Controversial Mandela movie starts shooting
Controversial Mandela movie starts shooting
By Bryan Pearson
JOHANNESBURG (AFP): Filming started Monday on the
controversial movie One Man, One Vote, the first of two planned
films depicting aspects of President Nelson Mandela's life,
producer David Wicht said last Sunday.
Directed by four time Emmy Award winner Joseph Sargent, the
U.S. Showtime Networks-backed movie stars Sidney Poitier as
Mandela and Michael Caine as former president and now Deputy
President Frederik de Klerk.
The ruling African National Congress (ANC) in a statement this
week said the Showtime movie had not been authorized by Mandela
despite the president's "great respect and warm relations with
Sydney Poitier."
"The ANC on behalf of President Nelson Mandela confirms the
only film which has the blessing and authorization of the
president is Long Walk To Freedom," it said.

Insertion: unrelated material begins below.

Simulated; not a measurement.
{"material": "amorphous In₄₈Ga₂₈Zn₂₄ oxide", "nominal_atomic_percent": {"Ga": 11.76, "In": 20.17, "O": 57.98, "Zn": 10.08}, "how_its_cells_were_made": "The learned potential PET-MAD-S 1.6 cooled 6 melts of about 100 atoms (starting temperature 3100 to 3500 K) at 69 to 230 K/ps, with its pressure corrected to DFT's, to 45% of their starting temperature, and then to 300 K in a few ps. VASP, in r²SCAN+rVV10 without spin, then relaxed each glass's atoms and volume at 0 K. Springs kept the hot anions from pairing. So fast a quench leaves more disorder than a real glass has, and the composition may really crystallise or unmix.", "cell": "Number 2 of 6. One cell's values scatter about the glass's.", "atoms_in_the_cell": {"Ga": 12, "In": 20, "O": 58, "Zn": 10}, "structure": {"method": "A learned potential's quench, last relaxed in r²SCAN+rVV10 by our DFT code.", "cubic_cell_side_angstrom": 10.733, "positions_angstrom": {"Ga": [[2.44, 1.23, 10.24], [10.21, 10.08, 5.47], [0.79, 5.45, 10.4], [2.53, 0.04, 6.48], [6.22, 5.73, 7.58], [6.62, 2.93, 5.99], [1.13, 5.53, 7.05], [9.66, 6.99, 3.5], [6.63, 8.67, 9.06], [1.15, 8.45, 8.11], [5.59, 3.89, 10.53], [4.45, 9.71, 0.18]], "In": [[4.66, 9.91, 3.52], [1.82, 8.03, 4.03], [6.92, 1.05, 0.52], [8.82, 4.68, 5.32], [3.77, 6.54, 9.56], [9.45, 9.73, 2.59], [1.55, 0.83, 2.96], [0.71, 4.46, 3.1], [4.04, 5.01, 4.67], [4.5, 6.51, 1.93], [7.34, 4.18, 2.33], [6.58, 7.21, 4.32], [0.52, 2.32, 5.75], [9.98, 2.13, 0.55], [10.34, 0.11, 8.74], [3.42, 3.54, 7.69], [6.89, 10.48, 5.99], [1.45, 8.77, 0.72], [4.3, 8.11, 6.63], [8.91, 7.62, 7.19]], "O": [[2.37, 9.42, 2.54], [6.34, 2.38, 9.68], [0.22, 7.07, 7.21], [7.64, 10.5, 2.01], [4.94, 4.81, 8.68], [4.49, 7.88, 0.29], [0.36, 2.53, 3.7], [10.4, 8.05, 1.65], [1.62, 10.24, 7.94], [5.37, 6.29, 5.97], [3.67, 2.14, 9.23], [2.7, 5.0, 6.33], [2.84, 4.1, 3.18], [0.72, 1.66, 9.79], [0.02, 0.36, 1.65], [7.65, 8.39, 10.53], [6.95, 5.03, 0.4], [5.54, 8.21, 2.67], [2.7, 7.44, 7.98], [2.44, 2.02, 6.52], [0.17, 8.94, 9.69], [6.9, 1.52, 7.15], [5.87, 5.43, 3.28], [5.32, 7.54, 8.38], [1.43, 4.6, 8.74], [7.38, 4.34, 6.89], [4.83, 3.35, 5.88], [2.6, 1.87, 1.25], [10.02, 9.43, 7.14], [7.64, 3.13, 4.45], [8.68, 0.02, 4.72], [8.5, 6.76, 5.31], [10.02, 1.76, 7.36], [8.74, 0.77, 9.97], [10.64, 4.31, 6.26], [4.09, 4.98, 0.44], [5.72, 10.25, 9.66], [10.51, 8.75, 4.22], [2.74, 10.15, 10.46], [7.71, 6.46, 8.41], [5.05, 0.06, 1.53], [8.15, 7.9, 2.98], [2.0, 6.77, 0.09], [3.48, 6.82, 3.73], [1.01, 0.3, 5.13], [4.42, 0.16, 6.84], [9.23, 3.45, 9.64], [7.44, 9.14, 7.49], [6.01, 0.85, 4.39], [9.96, 6.18, 9.98], [3.47, 0.95, 3.75], [5.7, 2.88, 1.5], [2.85, 9.11, 5.51], [8.34, 2.38, 1.79], [9.19, 5.1, 3.18], [5.7, 8.92, 5.21], [0.61, 6.31, 3.99], [0.76, 4.11, 0.97]], "Zn": [[7.74, 1.33, 3.46], [5.21, 1.06, 8.47], [8.34, 5.19, 9.81], [0.06, 3.17, 8.53], [2.78, 3.81, 1.24], [6.98, 8.66, 1.53], [9.46, 7.88, 10.64], [4.31, 1.57, 5.35], [4.35, 1.83, 2.23], [8.08, 2.2, 8.62]]}}, "density": {"method": "The volume that VASP's r²SCAN+rVV10 gave after the learned potential's quench.", "known_error": "It was 4% from the measured density (root mean square) in 45 oxide glasses and dense films.", "g_per_cm3": 6.33}, "thermal_conductivity": {"method": "Calculated by the harmonic theory of Allen and Feldman, in r²SCAN+rVV10 without spin, by our plane-wave PAW DFT code. That relaxed the cell's atoms again at its volume, to 0.003 eV/Å, and found its force constants by perturbation theory, at 500 eV and Γ. They were interpolated to 4×4×4 wavevectors, with the long-ranged forces of the Born charges. A mode's diffusivity sums its couplings to the others by the heat flux, and we gave that sum's delta function a Gaussian's standard deviation of 0.99 meV, which is four spacings of the lower half of the modes. The modes have Bose–Einstein statistics, and the structure is frozen at every temperature. Anharmonicity, the long free paths of sound waves, any electrons' heat and a film's interfaces are left out.", "known_error": "It usually reads low, and it failed its check on films. For about 55 bulk oxide glasses at room temperature, it gave a median 0.8 of the measured value, and 0.65 to 1.1 for eight in ten. About a quarter of those were measured as diffusivities, which we multiplied by our own heat capacities. For 19 oxide and nitride films the median was 0.8 too, but that range was 0.5 to 1.6, and it predicted the changes between one laboratory's films no better than assuming none. In–Zn and In–Ga–Zn oxides read 0.45 to 0.75, and no oxide of Hf or Zr could be checked. Other temperatures are nearly unchecked, and the cold values can be much lower still, as Si₃N₄'s was at 100 K.", "at_300_k_w_per_m_k": 0.831, "along_x_y_and_z_at_300_k_w_per_m_k": [0.853, 0.834, 0.806], "by_temperature_w_per_m_k": {"100 K": 0.473, "150 K": 0.62, "200 K": 0.718, "250 K": 0.785, "300 K": 0.831, "400 K": 0.886, "500 K": 0.915, "600 K": 0.933}}, "dielectric_response": {"method": "Perturbation theory in r²SCAN+rVV10 by our DFT code, on a shifted 2×2×2 mesh, with the ions' part from the harmonic modes at Γ. One soft mode can dominate that part in a cell.", "known_error": "These weren't themselves checked against measurements. In 356 oxide cells both constants were a median 2% above those of a method in VASP, whose static constant erred by about 25% against measured oxides. That one was 1.6 to 1.8 times too high for five of nine films with much La or Zr, and only 0.4 to 0.6 of the four highest measured constants, those of Nb₂O₅, SrTa₂O₆, LaLuO₃ and a bismuth borate.", "electronic_dielectric_constant": 4.28, "static_dielectric_constant": 16.5, "mean_born_charges_e": {"Ga": 2.96, "In": 3.27, "O": -2.11, "Zn": 2.13}}, "notes_on_the_results": {"remarks": ["1 of the 6 melts showed Bragg peaks at first, and ended amorphous only when cooled again, faster."]}, "run_times": ["r²SCAN+rVV10 relaxation, perturbation theory with a field and Allen–Feldman sums in our DFT code (100 atoms): 570 s on 16 vCPUs (AMD EPYC)."]}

The organization was referring to a film due to be made next
year on Mandela's life by South African producer Anant Singh, who
made his mark internationally with Sarafina and Cry, The Beloved
Country.
Singh has been granted the film rights to Mandela's
autobiography Long Walk To Freedom and plans to make an epic
movie of Mandela's life on the scale of Gandhi.
The use of Poitier in the Showtime movie has been criticized
by the Performing Arts Workers Equity (PAWE).
"Our concern is for cultural veracity," PAWE spokesman Dan
Robberste said recently. "We believe that actors do exist in this
country who are capable of playing Mandela with greater truth."
Wicht in a radio interview last Sunday defended One Man, One
Vote, saying it was a "very important film."
"It deals with a crucial period of our history," he said,
"when the former apartheid government came to the realization
that they will have to deal with Nelson Mandela."
The film explores the behind-the-scenes bargaining and
negotiating that led to Mandela's release from 27 years in
apartheid jails in 1990 and to the striking of deals which paved
the way for peaceful democratic elections in 1994.
"De Klerk and Mandela changed the course of South African
history," Wicht said, adding that the movie focuses on the
relationship between the two men and those who surrounded them,
and the negotiating process that led to Mandela becoming
president on May 10, 1994.
"It is a celebration of this event," Wicht said.
The film will be given a brief theatrical release before being
screened on Showtime's TV movie channels.
Wicht said filming, all in Cape Town, was scheduled for five
weeks.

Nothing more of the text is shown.